For many Redlands undergraduates, an introductory World Religions course constitutes their first encounter with diverse religious praxis. Among these, prior religious experience often finds expression solely in value-laden, binaried terms. Students from overtly Christian settings, routinely name the familiar normative, defining alternate religious ‘truth’, at best, secondary. Those formed in explicitly secular settings, view religion as a cultural curiosity, a fundamentally flawed source of conflict and repression. Per these dichotomies, three inter-related issues structured our “Re-drawing the Map” initiative. Each is endemic to the overtly Christian/explicitly secular, and sometimes quite conservative, Southern California landscapes that our students call home. (1) Balancing broad representation of Religion as a single, ‘stable’ or ‘static’ repository of “truth”, funding from the Wabash Center for Teaching and Learning in Theology and Religion has afforded the wherewithal to develop collaborative curricula aimed at introducing malleable “spatial” models that emphasize, rather than efface, the supple character of religious belief and practice. (2) Countering characterization of religion as a divisive and de-stabilizing force, grant monies have facilitated “geographical” exploration of landscapes shaped by cross-cultural confluence, intersection and exchange. (3) Complexifying configurations of religion as a societal inhibitor/constraint, funds have supported student investigation of religion as a creative force, and a catalyst for artistic expression, ethical praxis, and scientific thought.
The success of this grant is grounded in the Religious Studies department’s long-standing interdisciplinary character. It is likewise premised in long running classroom investment, which has demonstrated that as students encounter and inhabit an increasingly globalized world, engagement with complex models is not only intellectually interesting, it ‘makes sense’. Complementing an existing (and transformative) course component that introduces World Religions’ students to local religious networks, our “Redrawing the Map” grant has facilitated, critically informed, virtual exploration of religiously linked landscapes of global scale. More particularly, it has involved an interdisciplinary group of faculty and students in designing, implementing, and refining a curriculum that critically deploys spatial approaches and tools in a ways that: (a) facilitate identification of ancient and contemporary contexts where multiple ‘truths’ fruitfully coexist; (b) encourage exploration of settings/moments where religion has functioned as a bridge between communities of diverse practice; and (c) invite nuanced consideration of arenas where religion serves, not as a force that constrains human potential, but as an agent of active engagement, and an impetus for positive change. Through cultivating spatial, geographical and information literacies that implicitly trouble static and/or more simplistic constructs, the aimed is not solely to render the mapping of religious landscapes more complex, but derivatively, to underscore that religion remains a value-neutral vehicle of human expression; a multifaceted phenomenon which gains positive and/or negative currency solely by what we, as individuals and communities, ‘do’ with it.
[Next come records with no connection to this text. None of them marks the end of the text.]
Source of all values: a machine-learned model estimating the named method's output, not calculations or measurements. Some random noise has been added.

For a vacancy with one B on neighbouring lattice sites in Ge with an extra Ti atom between lattice sites attached, the ML-estimated HSE06 hybrid DFT interstitial detachment energy (cost of moving the added interstitial far from the cluster, all species neutral) is about 3.9 eV.
For the Au(001)/In₂O₃(110) (bixbyite structure) boundary decorated with S at 11.0 atoms per nm² (remark: this method failed a lab check: a work of adhesion's change between two substrates), the work of separation (relaxed separated slabs minus the joined interface, per unit area, with the impurity on its preferred side) at the ML-estimated r2SCAN+rVV10 level of theory is 0.73 J m-2.
The value we adopt for the ML-estimated HSE06 hybrid DFT Eb (energy released on pairing) for neutral pair from neutral constituents of manganese at the silicon position complexed with scandium at the germanium position (MnSi–ScGe) in zinc-blende SiGe (compositionally ordered alloy) is 1.84 eV.
Property: interfacial work of separation; system: the Rh(001)-on-HfO₂(100) (polar orthorhombic hafnia structure) interface carrying S impurities at 8.9e14 cm⁻² (remark: not checked against measurements); ML-estimated r2SCAN meta-GGA value: 0.10 J m-2.
Property: binding energy E$_b$ (neutral pair from neutral constituents, energy released on pairing); system: the $\mathrm{In_{Al}}$–$\mathrm{N_{O}}$ pair in θ-Al$_2$O$_3$; ML-estimated HSE06 hybrid DFT value: 0.28 eV.
The ML-estimated HSE06 hybrid DFT data give the pair binding energy (positive means attraction) for neutral pair from neutral constituents for the selenium–tantalum complex (Se<sub>N</sub>–Ta<sub>i</sub>) in alpha-GaN as about -0.1 eV.
Within ML-estimated r2SCAN+rVV10, the interfacial work of separation (both surfaces relaxed, impurity retained by the one that binds it more strongly) for Pd(111) on Hf-terminated SrHfO₃(101) (orthorhombic perovskite type) with F at an areal density of 14.3 nm^-2 where the two meet (remark: this method failed a lab check: a work of adhesion's change between two substrates) comes to 1.8 J m-2.
For the total binding energy (neutral cluster relative to all its separate neutral parts, positive if bound) for a vacancy whose nearest neighbours include one Ga and one N in Ge, the ML-estimated HSE06 hybrid DFT value is 2.0 eV.
For reference, the ML-estimated HSE06 hybrid DFT binding energy (neutral pair relative to its separate neutral parts, positive if bound) for S substituting for Se immediately neighbouring a single Hf adatom in 1L-WSe₂ is about -0.2 eV.
Method: ML-estimated HSE06 hybrid DFT; property: pairing energy (neutral pair from neutral constituents, energy released on pairing); structure: the Zr_Ce-Ta_Ce associate in ceria (CeO2); value: 0.7 eV.
Entry for a vacancy with two Ga and one Bi on neighbouring lattice sites in diamond cubic silicon: ML-estimated HSE06 hybrid DFT total binding energy (neutral cluster relative to all its separate neutral parts, positive if bound) = 4.7 eV.
In the ML-estimated r2SCAN meta-GGA description of an interface between Tl and SiGe(001) containing interstitial N (remark: an idealized interface), the interface segregation energy is -1.2 eV.
ML-estimated r2SCAN+rVV10 puts the relaxed separation work for LaB₆(111) (calcium hexaboride type) covered first with S at a dose of 1.0e15 cm^-2 and then with Al(111) (remark: this method has passed no lab check, and failed one on pairs that react) at 0.6 J m-2.
The dopant segregation energy (positive if the dopant prefers the semiconductor interior to every interface site) that ML-estimated r2SCAN meta-GGA assigns to an interface between amorphous Al₀.₆Ti₀.₄O₁.₇ and Si(001) containing C occupying one Si site (remark: an idealized interface; a learned potential made the glass) is about -1.3 eV.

In a similar vein, this project has reflected as emphatic a commitment to critically engaging the tools and technology being deployed. In an era when faculty are increasingly being called upon to make a case for study of the Humanities in general, and Religious Studies, in particular, the Digital Humanities - and spatial tools - have emerged as exciting loci of investment. By virtue of spanning traditional disciplinary divides, digital interfaces spark engagement that renders maps infinitely malleable, information increasingly available, and sophisticated spatial analyses readily accessible. Simultaneously, however, digital capacity can as readily cloak humanistic investment with an aura of positivistic engagement and tacit appeals to ‘scientific’ authority. While this project leverages spatial approaches and tools to involve students in addressing the question of ‘why religion matters’, it has often deliberately used the tools against themselves. As students explore the degree to which ‘religion’ remains central to broader academic discourse - and foundational to conceptualizing the structures of culture and society - the goal is not to achieve definitive answers, but to generate new questions. Through applying a "geo-textual hermeneutic" (L. I. Larsen, "Mapping Religiously or Religiously Minding the Map?"), refined in close reading of authoritative texts, and purposeful engagement with a broad range of digital and print media, the aim is to “open...up a universe of possibilities, of possible critical readings, critical reading positions and practices” (“Critical Literacy Guide”). Here effective engagement with tools and texts, texts and contexts, is encapsulated in emergent use of geographic, information, and spatial approaches to foster open-ended investigation that nourishes the development of a considered, reflective and reflexive response to the cacophonous range of perceptions and voices that have not only shaped popular understandings of religion, but as readily, the implicit authority assigned technology itself.